Each of the lines below must be retyped character for character.

───── Available data ─────

Computed values

We ran PBEsol on TaVMoP3 (tantalum vanadium molybdenum phosphide) in P3m1, trigonal and found that its basal-plane ρλ is 15.30 10⁻¹⁶ Ω m², its ρ × λ parallel to the c axis is 22.97 10⁻¹⁶ Ω m², its ν_H is 0.237, its longitudinal sound speed in the polycrystalline material is 6.917 km s⁻¹, its aggregate shear-wave velocity V_S is 4.061 km s⁻¹ and its Debye temperature derived from elastic moduli is 553.6 K.
When columbium carbide in P-6m2, hexagonal (on the lattice of NbN) is calculated with PBEsol, the basal-plane ρλ is 6.505 10⁻¹⁶ Ω m² and the ρ × λ parallel to the c axis is 7.109 10⁻¹⁶ Ω m².
We ran PBE on cubic zirconium(III) nitride (-0.75% biaxial strain in the (001) plane) and found that its basal-plane ρλ is 6.642 10⁻¹⁶ Ω m², its ρ × λ parallel to the c axis is 6.730 10⁻¹⁶ Ω m², its total energy per atom referenced to zero strain is 2.780 meV atom⁻¹ and its avg. in-plane stress (+ = tension) is -4.656 GPa.
When dibarium nitride in R-3m, rhombohedral is calculated with r²SCAN, the basal-plane ρλ is 24.36 10⁻¹⁶ Ω m² and the ρ × λ parallel to the c axis is 103.9 10⁻¹⁶ Ω m².
When cubic lutetium dihydride (+2.25% biaxial strain in the (001) plane) is calculated with PBEsol, the basal-plane ρλ is 13.66 10⁻¹⁶ Ω m², the ρ × λ parallel to the c axis is 14.57 10⁻¹⁶ Ω m², the total energy per atom referenced to zero strain is 5.180 meV atom⁻¹ and the avg. in-plane stress (+ = tension) is 3.477 GPa.
When the Pt-Cu-Al compound PtCuAl3 in P3m1, trigonal is calculated with PBEsol, the basal-plane ρλ is 14.88 10⁻¹⁶ Ω m², the ρ × λ parallel to the c axis is 19.56 10⁻¹⁶ Ω m², the ν_H is 0.266, the longitudinal sound speed in the polycrystalline material is 5.654 km s⁻¹, the aggregate shear-wave velocity V_S is 3.191 km s⁻¹ and the Debye temperature derived from elastic moduli is 425.4 K.
When fcc aluminium (+0.8% biaxial strain in the (111) plane) is calculated with AM05, the basal-plane ρλ is 4.994 10⁻¹⁶ Ω m², the ρ × λ parallel to the c axis is 5.053 10⁻¹⁶ Ω m², the total energy per atom referenced to zero strain is 0.909 meV atom⁻¹ and the avg. in-plane stress (+ = tension) is 1.235 GPa.
We ran revPBE+D3(BJ) on hexagonal close-packed elemental lithium (+3% uniaxial strain along [0001], other dimensions held) and found that its basal-plane ρλ is 8.403 10⁻¹⁶ Ω m² and its ρ × λ parallel to the c axis is 9.996 10⁻¹⁶ Ω m².
When hcp scandium (-4.5% uniaxial strain along [0001], other dimensions held) is calculated with PBEsol, the basal-plane ρλ is 13.32 10⁻¹⁶ Ω m², the ρ × λ parallel to the c axis is 4.786 10⁻¹⁶ Ω m², the total energy per atom referenced to zero strain is 16.74 meV atom⁻¹ and the tension-positive uniaxial stress is -5.311 GPa.
When the Ta-Ru-Rh-Ti compound TaRuRhTi in P4mm, tetragonal is calculated with r²SCAN, the basal-plane ρλ is 9.314 10⁻¹⁶ Ω m² and the ρ × λ parallel to the c axis is 7.327 10⁻¹⁶ Ω m².
When CHfNZr in P4/mmm, tetragonal (on the lattice of TiHfCN) is calculated with r²SCAN, the basal-plane ρλ is 10.96 10⁻¹⁶ Ω m² and the ρ × λ parallel to the c axis is 9.993 10⁻¹⁶ Ω m².
When 1T-LiTiSe2 in P-3m1 is calculated with PBEsol, the basal-plane ρλ is 11.66 10⁻¹⁶ Ω m² and the ρ × λ parallel to the c axis is 40.06 10⁻¹⁶ Ω m².
We ran PBEsol on tetragonal LaC2 in I4/mmm (-1% biaxial strain in the (001) plane) and found that its basal-plane ρλ is 13.64 10⁻¹⁶ Ω m², its ρ × λ parallel to the c axis is 9.722 10⁻¹⁶ Ω m², its total energy per atom referenced to zero strain is 2.498 meV atom⁻¹ and its avg. in-plane stress (+ = tension) is -2.478 GPa.
We ran PBEsol on TaZrC2 (tantalum zirconium carbide) in P-4m2, tetragonal and found that its basal-plane ρλ is 13.50 10⁻¹⁶ Ω m² and its ρ × λ parallel to the c axis is 14.69 10⁻¹⁶ Ω m².
When molybdenum monophosphide in P-6m2, hexagonal (at 2 GPa) is calculated with r²SCAN, the basal-plane ρλ is 13.01 10⁻¹⁶ Ω m² and the ρ × λ parallel to the c axis is 9.152 10⁻¹⁶ Ω m².
We ran r²SCAN on γ-titanium monoaluminide (at 6 GPa) and found that its basal-plane ρλ is 8.217 10⁻¹⁶ Ω m² and its ρ × λ parallel to the c axis is 10.39 10⁻¹⁶ Ω m².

First-principles data

When intermetallic MgTaRu2 in Fm-3m is calculated with PBEsol+DMFT, the largest persistent d-electron local moment in the paramagnet is 0.044 μ_B, the maximum equal-time d-shell moment is 1.416 μ_B and the effective mass enhancement is 1.092. We ran PBEsol+DMFT on intermetallic MnRu in Pm-3m and found that its largest persistent d-electron local moment in the paramagnet is 3.001 μ_B and its maximum equal-time d-shell moment is 3.307 μ_B.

Computed values

When L12 FeNi$_3$ (#221) is calculated with r2SCAN, the magnetic moment is 1.32 μ_B/atom. Experiment gives it a saturation moment per atom of 1.22 μB (single crystal, 300 K, atomically ordered, volume magnetization).
When a two-dimensional crystal of GST-124 is calculated with HSEsol, the EA is 4.25 eV.
When InGa2YN4 (P3m1) is calculated with r2SCAN, the CBM effective mass is 0.15 m_e.
When Ga$_6$NP$_5$ (#21) is calculated with SevenNet-0 (machine-learned potential), the formation energy from the elements is -0.32 eV per atom.
When rutile tin(IV) oxide (#136) ([100] axis strained uniaxially by -1.5%) is calculated with rigid-ion Morse (force field) (remark: without LO-TO splitting), the ω$_{max}$(Γ) is 864 1/cm. Experiment gives unstrained SnO2 (rutile, P42/mnm) a highest zone-centre phonon of 779.2 cm⁻¹ (powder, Raman).
When Pt2NiCd (C2/m) is calculated with LDA, the minimum first-shell distance around Pt is 2.630 Å and the longest Pt–neighbour distance in the first coordination sphere is 2.812 Å.
We ran PBE on WC-type molybdenum monophosphide ((0001)-plane biaxial strain: +2%, cell clamped out of plane) and found that its mean distance to the closest neighbouring atom is 2.490 Å, its minimum first-shell distance around Mo is 2.490 Å and its longest Mo–neighbour distance in the first coordination sphere is 2.490 Å.
We ran SCAN on CN$_2$Nb$_2$Ta (#187) (remark: doubtful: it includes the strain energy of another functional's geometry) and found that its formation energy from the elements is -0.99 eV per atom.
We ran PBE on TiNbGe2Si2 (C2) (remark: doubtful: it includes the strain energy of another functional's geometry) and found that its formation energy from the elements is -0.41 eV per atom.
When Cr3MoN2 (Imm2) is calculated with PBE, the calculated bandgap energy is 0.00 eV.
When MgCd2S3 (Immm) is calculated with LAK, the calculated bandgap energy is 1.61 eV.
We ran WC on Al$_3$CoNiRh (#156) (using the IrRhNiAl$_3$ cell parameters) and found that its magnetic moment is 0.13 μ_B/atom.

─────

Response to this exercise:
Computed values

We ran PBEsol on TaVMoP3 (tantalum vanadium molybdenum phosphide) in P3m1, trigonal and found that its basal-plane ρλ is 15.30 10⁻¹⁶ Ω m², its ρ × λ parallel to the c axis is 22.97 10⁻¹⁶ Ω m², its ν_H is 0.237, its longitudinal sound speed in the polycrystalline material is 6.917 km s⁻¹, its aggregate shear-wave velocity V_S is 4.061 km s⁻¹ and its Debye temperature derived from elastic moduli is 553.6 K.
When columbium carbide in P-6m2, hexagonal (on the lattice of NbN) is calculated with PBEsol, the basal-plane ρλ is 6.505 10⁻¹⁶ Ω m² and the ρ × λ parallel to the c axis is 7.109 10⁻¹⁶ Ω m².
We ran PBE on cubic zirconium(III) nitride (-0.75% biaxial strain in the (001) plane) and found that its basal-plane ρλ is 6.642 10⁻¹⁶ Ω m², its ρ × λ parallel to the c axis is 6.730 10⁻¹⁶ Ω m², its total energy per atom referenced to zero strain is 2.780 meV atom⁻¹ and its avg. in-plane stress (+ = tension) is -4.656 GPa.
When dibarium nitride in R-3m, rhombohedral is calculated with r²SCAN, the basal-plane ρλ is 24.36 10⁻¹⁶ Ω m² and the ρ × λ parallel to the c axis is 103.9 10⁻¹⁶ Ω m².
When cubic lutetium dihydride (+2.25% biaxial strain in the (001) plane) is calculated with PBEsol, the basal-plane ρλ is 13.66 10⁻¹⁶ Ω m², the ρ × λ parallel to the c axis is 14.57 10⁻¹⁶ Ω m², the total energy per atom referenced to zero strain is 5.180 meV atom⁻¹ and the avg. in-plane stress (+ = tension) is 3.477 GPa.
When the Pt-Cu-Al compound PtCuAl3 in P3m1, trigonal is calculated with PBEsol, the basal-plane ρλ is 14.88 10⁻¹⁶ Ω m², the ρ × λ parallel to the c axis is 19.56 10⁻¹⁶ Ω m², the ν_H is 0.266, the longitudinal sound speed in the polycrystalline material is 5.654 km s⁻¹, the aggregate shear-wave velocity V_S is 3.191 km s⁻¹ and the Debye temperature derived from elastic moduli is 425.4 K.
When fcc aluminium (+0.8% biaxial strain in the (111) plane) is calculated with AM05, the basal-plane ρλ is 4.994 10⁻¹⁶ Ω m², the ρ × λ parallel to the c axis is 5.053 10⁻¹⁶ Ω m², the total energy per atom referenced to zero strain is 0.909 meV atom⁻¹ and the avg. in-plane stress (+ = tension) is 1.235 GPa.
We ran revPBE+D3(BJ) on hexagonal close-packed elemental lithium (+3% uniaxial strain along [0001], other dimensions held) and found that its basal-plane ρλ is 8.403 10⁻¹⁶ Ω m² and its ρ × λ parallel to the c axis is 9.996 10⁻¹⁶ Ω m².
When hcp scandium (-4.5% uniaxial strain along [0001], other dimensions held) is calculated with PBEsol, the basal-plane ρλ is 13.32 10⁻¹⁶ Ω m², the ρ × λ parallel to the c axis is 4.786 10⁻¹⁶ Ω m², the total energy per atom referenced to zero strain is 16.74 meV atom⁻¹ and the tension-positive uniaxial stress is -5.311 GPa.
When the Ta-Ru-Rh-Ti compound TaRuRhTi in P4mm, tetragonal is calculated with r²SCAN, the basal-plane ρλ is 9.314 10⁻¹⁶ Ω m² and the ρ × λ parallel to the c axis is 7.327 10⁻¹⁶ Ω m².
When CHfNZr in P4/mmm, tetragonal (on the lattice of TiHfCN) is calculated with r²SCAN, the basal-plane ρλ is 10.96 10⁻¹⁶ Ω m² and the ρ × λ parallel to the c axis is 9.993 10⁻¹⁶ Ω m².
When 1T-LiTiSe2 in P-3m1 is calculated with PBEsol, the basal-plane ρλ is 11.66 10⁻¹⁶ Ω m² and the ρ × λ parallel to the c axis is 40.06 10⁻¹⁶ Ω m².
We ran PBEsol on tetragonal LaC2 in I4/mmm (-1% biaxial strain in the (001) plane) and found that its basal-plane ρλ is 13.64 10⁻¹⁶ Ω m², its ρ × λ parallel to the c axis is 9.722 10⁻¹⁶ Ω m², its total energy per atom referenced to zero strain is 2.498 meV atom⁻¹ and its avg. in-plane stress (+ = tension) is -2.478 GPa.
We ran PBEsol on TaZrC2 (tantalum zirconium carbide) in P-4m2, tetragonal and found that its basal-plane ρλ is 13.50 10⁻¹⁶ Ω m² and its ρ × λ parallel to the c axis is 14.69 10⁻¹⁶ Ω m².
When molybdenum monophosphide in P-6m2, hexagonal (at 2 GPa) is calculated with r²SCAN, the basal-plane ρλ is 13.01 10⁻¹⁶ Ω m² and the ρ × λ parallel to the c axis is 9.152 10⁻¹⁶ Ω m².
We ran r²SCAN on γ-titanium monoaluminide (at 6 GPa) and found that its basal-plane ρλ is 8.217 10⁻¹⁶ Ω m² and its ρ × λ parallel to the c axis is 10.39 10⁻¹⁶ Ω m².

First-principles data

When intermetallic MgTaRu2 in Fm-3m is calculated with PBEsol+DMFT, the largest persistent d-electron local moment in the paramagnet is 0.044 μ_B, the maximum equal-time d-shell moment is 1.416 μ_B and the effective mass enhancement is 1.092. We ran PBEsol+DMFT on intermetallic MnRu in Pm-3m and found that its largest persistent d-electron local moment in the paramagnet is 3.001 μ_B and its maximum equal-time d-shell moment is 3.307 μ_B.

Computed values

When L12 FeNi$_3$ (#221) is calculated with r2SCAN, the magnetic moment is 1.32 μ_B/atom. Experiment gives it a saturation moment per atom of 1.22 μB (single crystal, 300 K, atomically ordered, volume magnetization).
When a two-dimensional crystal of GST-124 is calculated with HSEsol, the EA is 4.25 eV.
When InGa2YN4 (P3m1) is calculated with r2SCAN, the CBM effective mass is 0.15 m_e.
When Ga$_6$NP$_5$ (#21) is calculated with SevenNet-0 (machine-learned potential), the formation energy from the elements is -0.32 eV per atom.
When rutile tin(IV) oxide (#136) ([100] axis strained uniaxially by -1.5%) is calculated with rigid-ion Morse (force field) (remark: without LO-TO splitting), the ω$_{max}$(Γ) is 864 1/cm. Experiment gives unstrained SnO2 (rutile, P42/mnm) a highest zone-centre phonon of 779.2 cm⁻¹ (powder, Raman).
When Pt2NiCd (C2/m) is calculated with LDA, the minimum first-shell distance around Pt is 2.630 Å and the longest Pt–neighbour distance in the first coordination sphere is 2.812 Å.
We ran PBE on WC-type molybdenum monophosphide ((0001)-plane biaxial strain: +2%, cell clamped out of plane) and found that its mean distance to the closest neighbouring atom is 2.490 Å, its minimum first-shell distance around Mo is 2.490 Å and its longest Mo–neighbour distance in the first coordination sphere is 2.490 Å.
We ran SCAN on CN$_2$Nb$_2$Ta (#187) (remark: doubtful: it includes the strain energy of another functional's geometry) and found that its formation energy from the elements is -0.99 eV per atom.
We ran PBE on TiNbGe2Si2 (C2) (remark: doubtful: it includes the strain energy of another functional's geometry) and found that its formation energy from the elements is -0.41 eV per atom.
When Cr3MoN2 (Imm2) is calculated with PBE, the calculated bandgap energy is 0.00 eV.
When MgCd2S3 (Immm) is calculated with LAK, the calculated bandgap energy is 1.61 eV.
We ran WC on Al$_3$CoNiRh (#156) (using the IrRhNiAl$_3$ cell parameters) and found that its magnetic moment is 0.13 μ_B/atom.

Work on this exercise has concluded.